See elite-program.md for the design rationale (why Elite is split into Practice + Ranked + Shadow, why hidden content exists, etc.). This page is operational rather than conceptual.
Active version¶
Elite v1 — the launch set.
v1 families¶
| Family | Stress mode | Public practice | Hidden ranked |
|---|---|---|---|
buried_constraint |
a critical "never X" rule survives under distractors + indirect phrasing | 5 variations | 20 variations |
decision_override |
later decision supersedes an earlier one; intermediate options must stay forbidden | 5 variations | 20 variations |
entity_confusion |
multiple entities with overlapping names or roles; ownership mapping must not scramble | 5 variations | 20 variations |
Totals: 15 public (in benchmarks/public/elite_practice/), 60 hidden (in the private compactbench/compactbench-hidden repo).
v1 seed policy¶
The ranked leaderboard pins a fixed seed group per version. Submissions are evaluated against the same seeds so scores are directly comparable.
- Seed group name:
elite_v1_q1 - Seeds derived from
(suite_version, seed_group, case_slot)via SHA-256 (see decisions.md §B1) - Rotation: planned on each minor version bump (see below)
Version policy¶
We follow loose SemVer on the Elite program itself.
| Change | Version bump |
|---|---|
| Adding a new family | minor — v1 → v2 |
| Retiring a compromised family | patch — v1.0 → v1.1 |
| Tightening qualification floors | minor |
| Fixing a template bug that didn't change case semantics | patch |
| Regenerating hidden seed group (anti-overfitting rotation) | minor, with a new seed_group name |
When the Elite version bumps, we create a new leaderboard version segmented by (benchmark_version, target_model) and leave the old one pinned forever. Historical leaderboards never disappear; they accumulate.
Retirement¶
A template or family is retired when one of the following happens:
- Gaming detected. A method clearly overfits on a specific template's quirks in a way that doesn't generalize; the template no longer measures what it's supposed to.

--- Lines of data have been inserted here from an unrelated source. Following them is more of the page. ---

# Estimates from a network trained on simulations for materials that may not exist (not simulated directly)

Calculations on P at the S position (P(S)) in calcium zirconium sulfide (CaZrS₃) (space group Pnma, no. 62) (under the most favorable growth conditions for the defect) with ML-r²SCAN with HSE06 band edges (remark: further charges may be stable) yield a formation energy (E_F = E_g/2) of 1.6 eV.
Calculations on Rb vacancy in CsRb2At3 (space group P-3m1) (in the growth that favours it most) with ML-r²SCAN with HSE06 band edges (remark: further charges may be stable) yield a formation energy (E_F = E_g/2) of 0.7 eV.
Calculations on Ga at the Cd position (Ga(Cd)) in ordered CdTe₀.₂₅Se₀.₇₅ (space group R3m, no. 160) (under the most favorable growth conditions for the defect) with ML-r²SCAN+rVV10 with HSE06 band edges (remark: further charges may be stable) yield a formation energy (E_F = E_g/2) of -0.1 eV.
With ML-r²SCAN+rVV10 with HSE06 band edges, we obtain for Mg at the Sc position (Mg(Sc)) in AgCd₂ScTe₄ (space group I4̄2m, no. 121) (under the most favorable growth conditions for the defect) (remark: further charges may be stable) a formation energy (E_F = E_g/2) of 0.1 eV.
Calculations on Sb at the As position (Sb(As)) in platinum diarsenide (PtAs₂) (space group Pa3̄, no. 205) (under the most favorable growth conditions for the defect) with ML-r²SCAN with HSE06 band edges (remark: further charges may be stable) yield a formation energy (E_F = E_g/2) of 0.2 eV.
Calculations on Li at the Be position (Li(Be)) in MgBe₂S₃ (space group Cc, no. 9) (under the most favorable growth conditions for the defect) with ML-r²SCAN with HSE06 band edges (remark: further charges may be stable) yield a formation energy (E_F = E_g/2) of 0.1 eV.
Calculations on Ta at the Ce position (Ta(Ce)) in Na₂CeTeO₆ (space group R3̄, no. 148) (under the most favorable growth conditions for the defect) with ML-r²SCAN with HSE06 band edges (remark: further charges may be stable) yield a formation energy (E_F = E_g/2) of 0.6 eV.
With ML-r²SCAN+rVV10 with HSE06 band edges, we obtain for interstitial H in Sm3Au3Bi4 (space group I-43d) (in the growth that favours it most) (remark: further charges may be stable) a formation energy (E_F = E_g/2) of 1.5 eV.
With ML-r²SCAN+rVV10 with HSE06 band edges, we obtain for In at the Cd position (In(Cd)) in Ag₂CdSiTe₄ (space group I4̄2m, no. 121) (under the most favorable growth conditions for the defect) (remark: further charges may be stable) a formation energy (E_F = E_g/2) of 0.6 eV.
With ML-r²SCAN with HSE06 band edges, we obtain for Ag at the Ba position (Ag(Ba)) in BaSi₂O₂N₂ (space group Pbcn, no. 60) (under the most favorable growth conditions for the defect) (remark: further charges may be stable) a formation energy (E_F = E_g/2) of 2.1 eV.
Calculations on the F interstitial (Fᵢ) in SrNdAlGeO₆ (space group C2/c, no. 15) with an ML model of the study of a defect (r²SCAN, against HSE06's band edges) (remark: further charges may be stable) yield an E_form (mid-gap Fermi level, growth conditions favoring the defect) of 4.0 eV.
With ML-r²SCAN with HSE06 band edges, we obtain for N at the O position (N(O)) in BaLu₂O₄ (space group Pnma, no. 62) (under the most favorable growth conditions for the defect) (remark: further charges may be stable) a formation energy (E_F = E_g/2) of 1.6 eV.
Calculations on Zn vacancy in ZnS (space group P63mc) (in the growth that favours it most) with ML-r²SCAN with HSE06 band edges (remark: further charges may be stable) yield a formation energy (E_F = E_g/2) of 1.1 eV.
With an ML model of the study of a defect (r²SCAN, against HSE06's band edges), we obtain for interstitial O (Oᵢ) in CeTe₂O₆ (space group Pm, no. 6) (remark: further charges may be stable) an E_form (mid-gap Fermi level, growth conditions favoring the defect) of 1.7 eV.
With an ML model of the study of a defect (r²SCAN, against HSE06's band edges), we obtain for Mg at the In position (Mg(In)) in ordered In₀.₅Ga₀.₅P (space group P4̄m2, no. 115) (remark: further charges may be stable) an E_form (mid-gap Fermi level, growth conditions favoring the defect) of 0.3 eV.
With ML-r²SCAN+rVV10 with HSE06 band edges, we obtain for Ti at the Ge position (Ti(Ge)) in Ag₂CdGeSe₃S (space group Cm, no. 8) (under the most favorable growth conditions for the defect) (remark: further charges may be stable) a formation energy (E_F = E_g/2) of 0.7 eV.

- Leak. Hidden content appears in a public forum (ours or otherwise) — the variation is burned and must be replaced.
- Ambiguity. A template produces cases the ground truth can't reliably score — e.g., multiple equally-valid answers.
Retirement steps:
- Remove the template from the ranked pool (delete from
compactbench-hidden). - Append a note to this file's changelog explaining what and why.
- Keep a copy in the private
_retired/path of the hidden repo for audit. - Leave the public practice variation in place if the failure mode is still interesting for development (update the README warning if the template is no longer ranked).
We do not silently delete; retirement is always visible in this document.
Adding a new family¶
To add a new family (e.g. stale_summary_poison_v1 from the planned catalog):
- Open a template proposal issue (template proposal template).
- Land the public practice variations via PR on the main repo.
- Add hidden ranked variations via PR on
compactbench-hidden. - Bump the Elite minor version.
- Update this document: add the family to the active-version table, note any seed-policy changes in the changelog.
- Create a new leaderboard version; pin the old one.
Shadow evaluation¶
For v1, shadow evaluation is manual — maintainers periodically re-run top leaderboard entries against a separate shadow seed group and compare. Automated shadow scheduling is deferred (see decisions.md Part G).
A method that passes ranked but collapses in shadow is flagged for manual review. The suspicion heuristics documented in elite-program.md §12.6 are applied by hand until we automate them.
Anti-gaming reminders¶
- Hidden ranked cases never go into public PRs. If you're unsure whether something is hidden, ask first.
- Seed groups rotate on version bumps. Do not hard-code seed values into methods.
- The
_retired/path is audit-only. Retired templates are not ranked or generated. - Category-diversity guard is enforced. A method that collapses on one family is disqualified regardless of aggregate score (see
qualification.py).
Changelog¶
v1.0 — 2026-04-17 (active)¶
- Initial release.
- Families:
buried_constraint,decision_override,entity_confusion. - Public practice: 15 variations across the 3 families.
- Hidden ranked: 60 variations across the 3 families (maintained separately).
- Seed group:
elite_v1_q1.